Legacy Syntax Tree Structure

Deprecated

These features are all deprecated and will not be updated
While they are still available within v4.0 under the legacy namespace
However they will be phased out by the next major release

There are two primary abstractions in generating syntax trees from BNF: sequences and selections.

Sequences

A sequence is an ordered list of elements that form a match. A top-level sequence (right side of the ::=) will resolve with the SyntaxNode.type of the matching name (the name on the left of the ::=). Sub-sequences within parentheses () will appear as a syntax node with the name (...) and will be evaluated similarly to the top level.

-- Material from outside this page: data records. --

Approximate values: calculated results with some random noise added.

The approximate r2SCAN with HSE06 band edges prediction for the barrier height ΦBn of the ZrIr2/Ge(111) metal-semiconductor junction (remark: this method failed its lab check) is 0.62 eV.
Modelling hexagonal Sr(0001) on tetragonal Bi2O2Se(103) (remark: this method failed a lab check: a barrier's change between two metals on one substrate) with approximate r2SCAN+rVV10 with HSE06 band edges, one finds that the barrier height ΦBn is -0.7 eV.
For Pm-3m TmMg(110) on P42/mnm FeGa3(101) (remark: this method failed a lab check: a barrier's change between two metals on one substrate; 4f levels left out), approximate r2SCAN+rVV10 with HSE06 band edges gives the barrier height ΦBn as 0.3 eV.
We report the approximate r2SCAN with HSE06 band edges barrier height ΦBn for TaPt2 on Ge(111) (remark: this method failed its lab check) as about 0.96 eV.
The barrier height ΦBn for a film of Ru(0001) on Ga2O3(100) (β-gallia type), according to approximate r2SCAN+rVV10 with HSE06 band edges, is 0.59 eV.
The predicted conduction band offset (Hf0.6Nb0.4O1.6N0.4 relative to GaN) for the interface between a-Hf0.6Nb0.4O1.6N0.4 and GaN (remark: a learned potential made the glass; this method failed a lab check: barrier for electrons), using approximate r2SCAN with hybrid band edges, is 0.70 eV.
Approximate r2SCAN with HSE06 band edges predicts the barrier height ΦBn for Nb5Si3 on 3C-SiC(110) (remark: this method failed its lab check) to be 0.7 eV.
Result for B32 LiGa(100) on cubic InSb(100) (remark: this method failed a lab check: a barrier's change between two metals on one substrate), approximate r2SCAN+rVV10 with HSE06 band edges level, barrier height ΦBn: 0.34 eV.

Machine-learning estimates, not calculations

ML-estimated DFT (r2SCAN) run on SiC (F-43m), Nb migration by the interstitial mechanism, 3C, charge 0 finished: migration barrier = 1.77 eV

If a repetition marker like name+ is used, additional nodes with the type (...)+ will be added, and their children will represent the number of times the pattern matched.

Select

A selection will resolve as the syntax tree of the first matching option. For example, if you have the selection statement variable | number, and the parser matches a variable, it would be the same as having a variable in that position in the sequence.

The selection statement will always consume the first valid option, so you should order your selection statements accordingly. For example: i.e.

program ::= "a" | "aa" ;
In this case, providing the input "aa" will fail, as it will consume the single "a", and since there is no repetition, the program will end, leaving the second "a" unconsumed. As the syntax did not parse the whole string, this is considered an error. See Parser for information on allowing partial matches.

Omit

Omit statements within a sequence will be removed, and they will not be present in the output syntax tree. However, they are still crucial for a successful match. If they are within a selection, they will be visible with SyntaxNode.type of omit and no child nodes.

Gather

Gather does not change the output syntax tree structure relative to the sequence or selection it is within. However, it combines all of its child nodes into a single string. Note that this reflects the effects of any omit operations within the child nodes.

Not

The SyntaxNode.values will be a single string containing all characters consumed until it matched the target expression of the repetition limit is reached.

Range

Ranges will appear with the SyntaxNode.type of range with SyntaxNode.value being a single string with the characters consumed by this expression, accounting for any repetition markers (so a range with + will be a string of length at least one).

Repetition

A repetition marker creates its own node in the syntax tree, with its children representing the value of each repetition. The SyntaxNode.type value of this node will be the (...) followed by the repetition marker used, such as: (...)+, (...)*, or (...)?.

Literal

Literals will appear with the SyntaxNode.type of literal and SyntaxNode.value as an exact copy of the literal as a string.